What the exercise asks –
Using the page on kinematic fitting below, what are the answers to these?
1. From which component is the kinematic fitting module meant to receive the 3D positions?
2. What must be available first in order to adjust the predicted positions to the subject's actual skeleton?
3. What is used to provide the angles of a pose, given the skeleton joint's positions and translations?

Full Body Pose Estimation for Sports Analysis - Kinematic Fitting
WORK IN PROGRESS. Please Contact RidgeRun OR email to support@ridgerun.com if you have any questions. |
Introduction
The kinematic fitting module is intended to receive the 3D positions from the pose estimator and adjust them to the user limb lengths while considering the anatomic constraints of the human body. This process is done through kinematic chains that model the skeleton pose with three-dimensional rotations and translations.
How it Works
The kinematic fitting is a mathematical procedure that considers physical constraints in order to improve measurements describing a process. In this case, we want to adjust the predicted positions from the 3D pose estimation system, to the actual skeleton of the subject. In order to achieve this, it is necessary to have a calibrated skeleton first.
Once we have the fixed skeleton with the calibrated bone measures, it is necessary to map the positions from the 3D pose estimator to this new skeleton. Even if the subject is the same as the one whose skeleton is calibrated, due to the noise, the predicted positions may not match with this skeleton. In order to overcome this, we need to obtain the 3D angles to represent the pose, since they are independent of bone lengths. With the angles, it is possible to map the same pose between different types of skeletons using the relative pose representation, but the problem with obtaining the angles is the optimization procedure involved. Instead, we take the approach of using artificial neural networks to provide the angles of a pose, given the skeleton joint's positions and translations.

Information provided –
GaHf₄N₂Sn (P6̄m2) was studied in GGA-PBEsol, where its lowest optical phonon at the zone centre (negative if imaginary) equals 55.37 cm⁻¹.
A thin (0001)-oriented layer of In₃Rh₂ (thickness ≈ 11 Å, Cd substituted for the outermost In) was studied in WC, where its work function equals 3.97 eV.
The point defect Te_Ge in cubic indium germanate (1 out of 8) was studied in r2SCAN meta-GGA, where its lattice constant a equals 9.849 Å, its mean distance from the doped site to its 6 nearest neighbours equals 2.135 Å and its change in volume per atom equals 3.439 %.
The (110) face of AuMg₃Zn₂ (P4/mmm) (film thickness 7.0 Å) was studied in GGA-PBEsol (remark: doubtful: the cells may differ in a second way, such as a distortion that only some of them made, so their differences needn't come from the stated change), where its work function equals 4.11 eV.
A thin (100)-oriented layer of Hf₂MgNi₂ (slab thickness of about 7 Å, indexed in the ordered cell, Hf atoms nearest the surface replaced with Ti) was studied in HSE06 hybrid DFT (remark: doubtful), where its work function equals 3.96 eV.
Hf₂Rh₃Y (P4/mmm) was studied in r2SCAN+SOC, where its density of states within about 0.4 eV of the Fermi level equals 0.665 states/eV per atom.
The point defect Sbᵢ (q = 0) in AuPt₁₂Sb₃ (P4/mmm) (32-atom cell, μi = μi(pure element)) was studied in PET-OMAD-S (machine-learned potential) (remark: doubtful: the cell's symmetry or starting geometry may have kept it from a lower structure), where its defect formation energy equals 6.30 eV.
Within mTASK, Al₄Ga₄SSeTe₁₀ (P1) is found to have a calculated band gap of 1.35 eV.
Within PET-OMAD-S (machine-learned potential), Sc8As2Se5S (Immm) is found to have an energy of formation of -1.70 eV/atom.
The point defect Ge_Bi in BiLaRb₂Se₄ (P2/m) (1 out of 4) was studied in r2SCAN+D3(BJ)-ATM (remark: doubtful: it includes the strain energy of another functional's geometry), where its substitution energy equals 1.82 eV.
The point defect Alᵢ (q = 0) in AlCCrHf (P6̄m2) (simulation box of 32 atoms) was studied in HISS (remark: doubtful), where its net spin moment of the cell equals 18.02 μB.
Within DFT-LDA, the (100) face of tetragonal SFMO (I4/m) (film thickness 11.0 Å) is found to have a net moment of 0.40 μB/atom.
A thin (101̄0)-oriented layer of Mo₂Zn (thickness ≈ 12 Å, indexed as {211} in the underlying cubic cell) was studied in HSE06 hybrid DFT, where its work function equals 3.80 eV.
Within MACE-MPA-0 (machine-learned potential), the point defect V_S (q = 0) (site 1 of 3) in S₃SeSnTa (P3m1) (24-atom cell, μi = μi(pure element)) (remark: doubtful: it includes the strain energy of another functional's geometry) is found to have a defect formation energy of 2.43 eV.
Within GGA-PBEsol, trinickel boride (I4̄) is found to have an energy of formation of -0.26 eV/atom. Experimentally, Ni3B (orthorhombic, Pnma) has a formation enthalpy of -88.9 kJ/mol (298 K).
Within r2SCAN meta-GGA, the (001) face of B₂IrPt₂ (C2/m) (film thickness 10.8 Å) is found to have a work function of 5.02 eV.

DFT results

- lanthanum monosilicide (#63): r2SCAN+D3(BJ) cell volume per atom 25.3 Å³ per atom; vs measured: LaSi (Pnma): volume = 25.16 Å³/atom (diffraction)
- La2YRh4Sb3 (#115), neutral Rh on the Sb site (Rh_{Sb}) (5-fold site), relative to the pure elements, supercell of 30 atoms: SevenNet-l3i5 (machine-learned potential) E_f 2.17 eV
- Y6CuBi2 (#157), neutral Bi on the Y site (Bi_{Y}) (11-fold site), relative to the pure elements, supercell of 27 atoms: HSE06 (remark: doubtful: it includes the strain energy of another functional's geometry) E_f 0.36 eV
- LiAgAl2Se4 (#82), neutral Ag on the Al site (Ag_{Al}) (site 1 of 2), supercell size: 32 atoms: r2SCAN (remark: doubtful: the moment doesn't fit the electron count, so bands are partly filled on this k-mesh) theoretical width of the largest electronic gap close to E_F 2.268 eV, theoretical energy gap between occupied and unoccupied states 0.000 eV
{"formula": "H-adsorbed β-Ga2O3(010) (rearranged, initially bare, 10.2 atoms/nm²)", "case": "surface unit cell of 1.37 nm²", "xc": "r2SCAN+rVV10", "remark": "a rebuilt layer, which a real surface needn't reach; from a provisional projection", "average ICOHP of the H-Ga bonds for added H coordinated to 1 Ga [eV]": -6.22, "average H–Ga ICOBI of added H atoms coordinated to 1 Ga": 0.85}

Simulation summary

At the r²SCAN level, orthorhombic FHLa2SeTe (Imm2) shows a maximum zone-centre vibrational frequency of the computational cell of 936.9 1/cm and an enthalpy of mixing ΔH_mix from the P-6m2 end members La2TeSeH2 and La2TeSeF2 of 4.244 meV atom⁻¹.
According to GGA-PBEsol, tetragonal InMgYZn2 (I-4m2) has a formation enthalpy of -0.32 eV/atom.
According to WC, tetragonal AgBiMg (P4/nmm) has an electronic DOS in a window of about ±0.2 eV centered on the Fermi energy of 0.194 states/eV per atom, an elastic stiffness constant C11 of 89.07 GPa, an elastic stiffness constant C12 of 24.99 GPa, an elastic stiffness constant C13 of 48.72 GPa, an elastic stiffness constant C33 of 86.43 GPa and an elastic stiffness constant C44 of 7.26 GPa.
According to WC, tetragonal AuGaLa4 (P4/mmm) has an electronic DOS in a window of about ±0.2 eV centered on the Fermi energy of 1.090 states/eV per atom.
According to SevenNet-0 (machine-learned potential), tetragonal Si2Ti2W (P4/mbm) has a G_Hill of 61.45 GPa, a Hill-averaged Young's modulus of 164.7 GPa, an elastic stiffness constant C11 of 274.7 GPa, an elastic stiffness constant C12 of 159.5 GPa, an elastic stiffness constant C13 of 140.6 GPa and an elastic stiffness constant C33 of 177.1 GPa.
At the PET-OMat-S (machine-learned potential) level, Mo2Ru3Ir2Rh (Amm2) shows a minimum optical phonon frequency ω_min at the Γ point (imaginary modes negative) of 107.2 1/cm.
At the DFT-LDA level, hexagonal Cl2FY (P63/mmc) (on the lattice of YFBr2) shows a minimum optical phonon frequency ω_min at the Γ point (imaginary modes negative) of -48.05 1/cm.
At the MACE-MPA-0 (machine-learned potential) level, LiPr2Se3H (Immm) shows an incompressibility of 63 GPa.
At the r²SCAN level, monoclinic Se4SnY2 (C2/m) shows a computed Eg of 1.00 eV.
At the HSE level, trigonal Al4BaO8Sr (P-31m) shows an a-axis length of 5.266 Å, a cell length c of 7.922 Å, a crystal density of 4.023 g/cm^3 and an average nearest-neighbor distance of 1.898 Å.
According to GGA-PBEsol, monoclinic Pb6S5 (C2/m) has an electronic DOS in a window of about ±0.4 eV centered on the Fermi energy of 0.207 states/eV per atom.
According to HSE, TiPd2 (I4/mmm) (+3% uniaxial strain along [100]) (remark: without LO-TO splitting) has a highest phonon wavenumber at q = 0 (without LO–TO splitting) of 215 1/cm.
According to GFN1-xTB (tight binding), hexagonal Co3Si (P63/mmc) (+1.2% uniaxial strain along [0001]) has a minimum optical phonon frequency ω_min at the Γ point (imaginary modes negative) of 111.3 1/cm.
At the GGA-PBEsol level, rhombohedral Lu2N (R-3m) (on the lattice of Sc2N) shows a basal-plane ρλ of 9.660 10⁻¹⁶ Ω m² and a ρ0λ along c of 25.82 10⁻¹⁶ Ω m².
At the GAM level, rhombohedral Pb8SSe3Te4 (R-3m) shows a volume per atom of 35.0 Å³/atom.
At the DFT-LDA level, tetragonal Al4BiNP2 (P-4m2) (on the lattice of Al4NP2Sb) (remark: without LO-TO splitting) shows a highest phonon wavenumber at q = 0 (without LO–TO splitting) of 489 1/cm.
At the r²SCAN level, chalcopyrite AgGaSe2 shows a minimum optical phonon frequency ω_min at the Γ point (imaginary modes negative) of 24.81 1/cm.
At the r²SCAN level, orthorhombic Ba3CaClSbTe2 (Immm) shows a hole effective mass mh* harmonically averaged over directions of 0.407 m_0.
According to SCAN, orthorhombic Al3AsBP3 (Pmm2) (remark: doubtful: it includes the strain energy of another functional's geometry) has a formation enthalpy of -0.43 eV/atom.
At the HSE level, Hf4SnC2Se (P-6m2) shows a volume per atom of 16.6 Å³/atom.
According to HSEsol, monoclinic Se8Sn3V (P2/m) has a computed Eg of 0.00 eV.
At the HSE level, Mg3SSeTe (Imm2) shows a volume per atom of 27.3 Å³/atom.
According to optB88-vdW, tetragonal LaPPd (I41md) has a computed Eg of 0.00 eV.
At the GGA-PBEsol level, hexagonal CsNaS (P-6m2) shows a hole effective mass mh* harmonically averaged over directions of 0.732 m_0, a G_Hill of 10.09 GPa, a Hill-averaged Young's modulus of 26.03 GPa, an elastic stiffness constant C11 of 43.52 GPa and an elastic stiffness constant C12 of 23.16 GPa.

Exercise result –
1. The pose estimator.
2. A calibrated skeleton.
3. Artificial neural networks.